Ranking US presidents, and separating the truly great and the truly bad from the rest, is a game that American historians play compulsively. It began in 1948 when Prof Arthur M Schlesinger snr, of Harvard University, asked 55 experts to rate the presidents and then published a compilation of the results. He repeated the exercise in 1962, and there have been many further polls since then – the most authoritative recent one being the C-SPAN Historians’ Survey of Presidential Leadership carried out in 2017.
The ratings at both extremities are remarkably consistent across all polls.
Abraham Lincoln, Franklin D Roosevelt and George Washington are regarded as the three greatest presidents, usually in that order. These top three were followed in the 2017 C-Span survey by Theodore Roosevelt, Dwight D Eisenhower, Harry S Truman and Thomas Jefferson, and then by John F Kennedy at number eight – with Ronald Reagan and Lyndon B Johnson completing the top ten. Woodrow Wilson and Barack Obama were at numbers 11 and 12.
At the other end of the scale, most polls agree that James Buchanan and Andrew Johnson – curiously, Lincoln’s immediate predecessor and immediate successor – were the worst presidents. Others who fare badly include Warren Harding, Calvin Coolidge, Herbert Hoover, Richard Nixon, Jimmy Carter and George W Bush in the 20th century and a quartet of long-forgotten pre-Civil War presidents – John Tyler, Zachary Taylor, Millard Fillmore and Franklin Pierce.
Two presidents – William H Harrison and James Garfield – are not normally included in the polls because neither served for a sufficiently long period, both dying in office. Nor was Donald Trump included in the 2017 C-Span survey as he had just assumed office.

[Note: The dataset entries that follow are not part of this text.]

Relaxed structures: CoPt2NiSi2

In CoPt2NiSi2, every Co atom was replaced by Ru, Pd or Ir. Each began in the structure of CoPt2NiSi2, and the atoms and the lattice relaxed within its symmetry.

RuPt2NiSi2 (R-3m), held on the lattice of CoPt2NiSi2, relaxed in LDA:
{"group": "R-3m", "cell": {"a": 3.6, "c": 22.383}, "sites": [["Ni", "3b", 0, 0, 0.5], ["Pt", "6c", 0, 0, 0.3941], ["Ru", "3a", 0, 0, 0], ["Si", "6c", 0, 0, 0.1189]]}

Relaxed crystal structures

Mg2MnWO6 (P21/c), relaxed in r2SCAN:
{"group": "P2_1/n", "cell": {"a": 5.137, "b": 5.315, "c": 7.757, "beta": 89.83}, "sites": [["Mg", "4e", 0.9967, 0.0442, 0.2275], ["Mn", "2c", 0, 0.5, 0], ["W", "2b", 0.5, 0, 0], ["O", "4e", 0.1318, 0.4041, 0.2744], ["O", "4e", 0.6604, 0.2967, 0.0966], ["O", "4e", 0.1832, 0.1724, 0.9538]]}

Li2Fe2W3O12 (Pbcn), relaxed in r2SCAN:
{"group": "Pbcn", "cell": {"a": 12.878, "b": 9.509, "c": 9.349}, "sites": [["Li", "8d", 0.19, 0.2242, 0.2365], ["Fe", "8d", 0.1243, 0.2529, 0.5378], ["W", "4c", 0, 0.4657, 0.25], ["W", "8d", 0.1421, 0.0943, 0.9002], ["O", "8d", 0.0113, 0.1374, 0.9305], ["O", "8d", 0.0648, 0.4269, 0.6237], ["O", "8d", 0.094, 0.3548, 0.3337], ["O", "8d", 0.1642, 0.0927, 0.3957], ["O", "8d", 0.1802, 0.1701, 0.7342], ["O", "8d", 0.2171, 0.171, 0.0406]]}

Mg2MnWO6 (P-1), relaxed in r2SCAN:
{"group": "P-1", "cell": {"a": 6.112, "b": 6.038, "c": 6.068, "alpha": 91.43, "beta": 92.07, "gamma": 90.95}, "sites": [["Mn", "2i", 0.25, 0.4361, 0.943], ["Mg", "2i", 0.9365, 0.2508, 0.438], ["Mg", "2i", 0.4357, 0.9393, 0.2485], ["W", "1a", 0, 0, 0], ["W", "1h", 0.5, 0.5, 0.5], ["O", "2i", 0.4274, 0.5841, 0.2014], ["O", "2i", 0.202, 0.4243, 0.5544], ["O", "2i", 0.5687, 0.2011, 0.4176], ["O", "2i", 0.2985, 0.0851, 0.9518], ["O", "2i", 0.951, 0.2979, 0.102], ["O", "2i", 0.0925, 0.9423, 0.298]]}

Relaxed structures: Ta6AsP5

A uniaxial stress strained Ta6AsP5 along [0001]. Positive strain is tensile. The atoms and the rest of the lattice relaxed, so that the only stress is the imposed one.

Ta6AsP5 (P-62m), +1% uniaxial strain along [0001], relaxed in PBEsol (VASP):
{"group": "P-62m", "cell": {"a": 5.65, "c": 6.813}, "sites": [["As", "1a", 0, 0, 0], ["P", "2c", "1/3", "2/3", 0], ["P", "3g", 0, 0.3287, 0.5], ["Ta", "6i", 0, 0.6586, 0.254]]}

Ta6AsP5 (P-62m), +2% uniaxial strain along [0001], relaxed in PBEsol (VASP):
{"group": "P-62m", "cell": {"a": 5.629, "c": 6.88}, "sites": [["As", "1a", 0, 0, 0], ["P", "2c", "1/3", "2/3", 0], ["P", "3g", 0, 0.329, 0.5], ["Ta", "6i", 0, 0.6589, 0.2541]]}

Ta6AsP5 (P-62m), +3% uniaxial strain along [0001], relaxed in PBEsol (VASP):
{"group": "P-62m", "cell": {"a": 5.609, "c": 6.948}, "sites": [["As", "1a", 0, 0, 0], ["P", "2c", "1/3", "2/3", 0], ["P", "3g", 0, 0.3292, 0.5], ["Ta", "6i", 0, 0.6592, 0.2543]]}

Ta6AsP5 (P-62m), +3% uniaxial strain along [0001], other dimensions held, relaxed in PBEsol (VASP):
{"group": "P-62m", "cell": {"a": 5.673, "c": 6.948}, "sites": [["As", "1a", 0, 0, 0], ["P", "2c", "1/3", "2/3", 0], ["P", "3g", 0, 0.3293, 0.5], ["Ta", "6i", 0, 0.6588, 0.2543]]}

Relaxed structures: YCo9Si2

In YCo9Si2, one Co atom in 18 (12-fold site) was replaced by Mn, Ni or Pt. All runs used one cell of 24 atoms, in which the atoms and the lattice relaxed.

YCo9Si2 (I41/amd), spin-polarized, relaxed in PBEsol:
{"group": "I4_1/amd", "origin": 2, "cell": {"a": 9.521, "c": 6.189}, "sites": [["Co", "4b", 0, 0.25, 0.375], ["Co", "32i", 0.1237, 0.0441, 0.1832], ["Si", "8d", 0, 0, 0.5], ["Y", "4a", 0, 0.25, 0.875]]}

Mn substituting for Co (12-fold site) in YCo9Si2 (I41/amd), 1 in 18, spin-polarized, relaxed in PBEsol:
{"group": "I-4m2", "cell": {"a": 9.547, "c": 6.203}, "sites": [["Co", "2c", 0, 0.5, 0.25], ["Co", "16j", 0.1234, 0.2926, 0.0576], ["Co", "16j", 0.1244, 0.2045, 0.6901], ["Mn", "2b", 0, 0, 0.5], ["Si", "8i", 0, 0.2567, 0.3755], ["Y", "2a", 0, 0, 0], ["Y", "2d", 0, 0.5, 0.75]]}

Ni substituting for Co (12-fold site) in YCo9Si2 (I41/amd), 1 in 18, spin-polarized, relaxed in PBEsol:
{"group": "I-4m2", "cell": {"a": 9.522, "c": 6.19}, "sites": [["Co", "2c", 0, 0.5, 0.25], ["Co", "16j", 0.1238, 0.2938, 0.059], ["Co", "16j", 0.1238, 0.2068, 0.6912], ["Ni", "2b", 0, 0, 0.5], ["Si", "8i", 0, 0.25, 0.3748], ["Y", "2a", 0, 0, 0], ["Y", "2d", 0, 0.5, 0.75]]}

Pt substituting for Co (12-fold site) in YCo9Si2 (I41/amd), 1 in 18, spin-polarized, relaxed in PBEsol:
{"group": "I-4m2", "cell": {"a": 9.599, "c": 6.201}, "sites": [["Co", "2c", 0, 0.5, 0.25], ["Co", "16j", 0.1236, 0.2929, 0.0592], ["Co", "16j", 0.1251, 0.2092, 0.6924], ["Pt", "2b", 0, 0, 0.5], ["Si", "8i", 0, 0.2572, 0.3757], ["Y", "2a", 0, 0, 0], ["Y", "2d", 0, 0.5, 0.75]]}

Relaxed structures: HfTiN

In HfTiN, every Ti atom was replaced by Cr, Zr or W. Each began in the structure of HfTiN, and the atoms and the lattice relaxed within its symmetry.

HfCrN (Cmmm), spin-polarized, relaxed in PBE (VASP):
{"group": "Cmmm", "cell": {"a": 6.457, "b": 7.708, "c": 3.017}, "sites": [["Cr", "4h", 0.1942, 0, 0.5], ["Hf", "4i", 0, 0.2881, 0], ["N", "2a", 0, 0, 0], ["N", "2c", 0, 0.5, 0.5]]}

Relaxed structures: MgSnN2

Hydrostatic pressure was applied to MgSnN2. The atoms and the lattice relaxed at each pressure.

MgSnN2 (P3m1), at 5 GPa, relaxed in PBEsol (VASP):
{"group": "P3m1", "cell": {"a": 3.382, "c": 5.461}, "sites": [["Mg", "1a", 0, 0, 0.9873], ["N", "1a", 0, 0, 0.3718], ["N", "1b", "1/3", "2/3", 0.882], ["Sn", "1b", "1/3", "2/3", 0.5189]]}

MgSnN2 (P3m1), at 10 GPa, relaxed in PBEsol (VASP):
{"group": "P3m1", "cell": {"a": 3.349, "c": 5.389}, "sites": [["Mg", "1a", 0, 0, 0.9874], ["N", "1a", 0, 0, 0.3707], ["N", "1b", "1/3", "2/3", 0.8839], ["Sn", "1b", "1/3", "2/3", 0.5179]]}

MgSnN2 (P3m1), at 20 GPa, relaxed in PBEsol (VASP):
{"group": "P3m1", "cell": {"a": 3.298, "c": 5.261}, "sites": [["Mg", "1a", 0, 0, 0.9867], ["N", "1a", 0, 0, 0.3694], ["N", "1b", "1/3", "2/3", 0.8877], ["Sn", "1b", "1/3", "2/3", 0.5162]]}
Relaxed crystal structures

HgFeF5 (Immm), relaxed in r2SCAN+U:
{"group": "Immm", "cell": {"a": 3.889, "b": 6.701, "c": 8.138}, "sites": [["Hg", "2a", 0, 0, 0], ["Fe", "2c", 0.5, 0.5, 0], ["F", "2d", 0.5, 0, 0.5], ["F", "4h", 0, 0.2888, 0.5], ["F", "4i", 0, 0, 0.2647]]}

CoFeF6 (P21/c), relaxed in HSE06:
{"group": "P2_1/c", "cell": {"a": 7.562, "b": 5.288, "c": 5.386, "beta": 90.85}, "sites": [["Fe", "2a", 0, 0, 0], ["Co", "2b", 0.5, 0, 0], ["F", "4e", 0.0328, 0.2107, 0.2885], ["F", "4e", 0.4679, 0.2566, 0.2265], ["F", "4e", 0.2505, -0.0652, -0.0038]]}

NiFeF6 (R32), relaxed in r2SCAN+U:
{"group": "R32", "cell": {"a": 4.948, "c": 26.439}, "sites": [["Fe", "6c", 0, 0, 0.3768], ["Ni", "6c", 0, 0, 0.1264], ["F", "9d", 0.3778, 0, 0], ["F", "9e", 0.3814, 0, 0.5], ["F", "18f", 0.6269, 0.0063, 0.248]]}

Co3Fe2F15 (C2/c), relaxed in r2SCAN+U:
{"group": "C2/c", "cell": {"a": 37.555, "b": 5.027, "c": 5.344, "beta": 102.11}, "sites": [["Co", "4c", 0.25, 0.25, 0], ["Co", "8f", 0.3498, 0.2499, 0.1036], ["Fe", "8f", 0.4498, 0.2501, 0.2031], ["F", "8f", 0.2389, 0.5418, 0.1826], ["F", "8f", 0.2999, 0.3602, 0.0517], ["F", "8f", 0.3609, 0.4589, 0.4209], ["F", "8f", 0.3387, 0.0416, 0.7861], ["F", "8f", 0.3997, 0.1377, 0.1556], ["F", "8f", 0.4384, 0.5612, 0.382], ["F", "8f", 0.4614, 0.9393, 0.0239], ["F", "4e", 0, 0.8645, 0.25]]}

CoFeF6 (P-1), relaxed in r2SCAN+U:
{"group": "P-1", "cell": {"a": 7.342, "b": 7.349, "c": 7.533, "alpha": 89.58, "beta": 89.6, "gamma": 60.15}, "sites": [["Co", "1a", 0, 0, 0], ["Co", "1c", 0, 0.5, 0], ["Co", "1d", 0.5, 0, 0], ["Fe", "1b", 0, 0, 0.5], ["Fe", "1f", 0.5, 0, 0.5], ["Fe", "1g", 0, 0.5, 0.5], ["F", "2i", 0.0187, 0.4442, 0.754], ["F", "2i", 0.0286, 0.031, 0.7496], ["F", "2i", 0.0824, 0.7045, 0.9653], ["F", "2i", 0.0818, 0.7079, 0.5385], ["F", "2i", 0.2799, 0.9257, 0.0377], ["F", "2i", 0.2894, 0.2911, 0.4707], ["F", "2i", 0.2896, 0.9209, 0.4633], ["F", "2i", 0.2962, 0.28, 0.0273], ["F", "2i", 0.4438, 0.0214, 0.7502]]}
Relaxed structures: IrNi

In IrNi, every Ir atom was replaced by Mg or Rh. Each began in the structure of IrNi, and the atoms and the lattice relaxed within its symmetry.

IrNi (P4/mmm), relaxed in LDA (GPAW):
{"group": "P4/mmm", "cell": {"a": 2.613, "c": 3.508}, "sites": [["Ir", "1d", 0.5, 0.5, 0.5], ["Ni", "1a", 0, 0, 0]]}

MgNi (P4/mmm), relaxed in PBEsol (VASP):
{"group": "P4/mmm", "cell": {"a": 3.051, "c": 2.93}, "sites": [["Mg", "1d", 0.5, 0.5, 0.5], ["Ni", "1a", 0, 0, 0]]}

RhNi (P4/mmm), relaxed in PBEsol (VASP):
{"group": "P4/mmm", "cell": {"a": 2.615, "c": 3.51}, "sites": [["Ni", "1a", 0, 0, 0], ["Rh", "1d", 0.5, 0.5, 0.5]]}

RhNi (P4/mmm), relaxed in LDA (GPAW):
{"group": "P4/mmm", "cell": {"a": 2.595, "c": 3.491}, "sites": [["Ni", "1a", 0, 0, 0], ["Rh", "1d", 0.5, 0.5, 0.5]]}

Lyndon Johnson and Nixon are probably the most difficult presidents to assess because their records comprise great achievements and great disasters.
Johnson’s positive legacy in the area of civil rights legislation tips the balance in his favour, though the catastrophe of the Vietnam war weighs heavily against him.
On the other hand, Nixon’s ignominy in being the only president driven from office – because of Watergate and the cover-up that followed – overwhelms his substantial foreign and domestic policy achievements.
So what makes an American president great? He must at least be transformative, someone who changes the character of the presidency and makes a difference for the better. He should also be a skilled orator. Leadership requires inspiring rhetoric, and we remember some presidents – Jefferson, Lincoln, the two Roosevelts, Kennedy, Reagan and Obama – for their words as much as for their deeds.
One more thing is required. The needs of the time must be exceptional, and those needs and the skills of the person in office must be well matched. Washington had led the American Revolution and it fell to him to define the office of the presidency as the first incumbent. Lincoln’s greatness cannot be divorced from the ordeal of the civil war, and Franklin Roosevelt steered his country through the aftermath of the Great Depression and then through the second World War.
In historian Robert Dallek’s pithy formulation, the historic roles of Washington, Lincoln and Franklin Roosevelt were respectively to “launch, preserve and rescue the ship of state”. All three had the qualities required to respond to the extraordinary challenges which were particular to their times, but without those challenges they would not have had the opportunity for real greatness. Few presidents get that opportunity.
Conversely, many of the weakest presidents are adjudged failures precisely because they did not – or could not – rise to the challenges of their times.
Buchanan and others in the years before the civil war are examples of that. They failed to defuse the issues that led to the civil war. A more recent example is George W Bush, who bungled the response to the 9/11 tragedy and then mishandled the crisis in the US banking system.
The manifest incompetence and lack of character of the current US president make it likely that he too will be ranked among the very worst.
Ranking the US presidents may seem a pointless task, but it is a fascinating exercise which helps stimulate interest in history and reminds us not to underestimate the impact of an individual in shaping events.
It may also tell us something about our contemporary world – for, in the words of President Kennedy, spoken at Amherst College a few weeks before his assassination, “a nation reveals itself not only by the men it produces but also by the men it honours, the men it remembers”.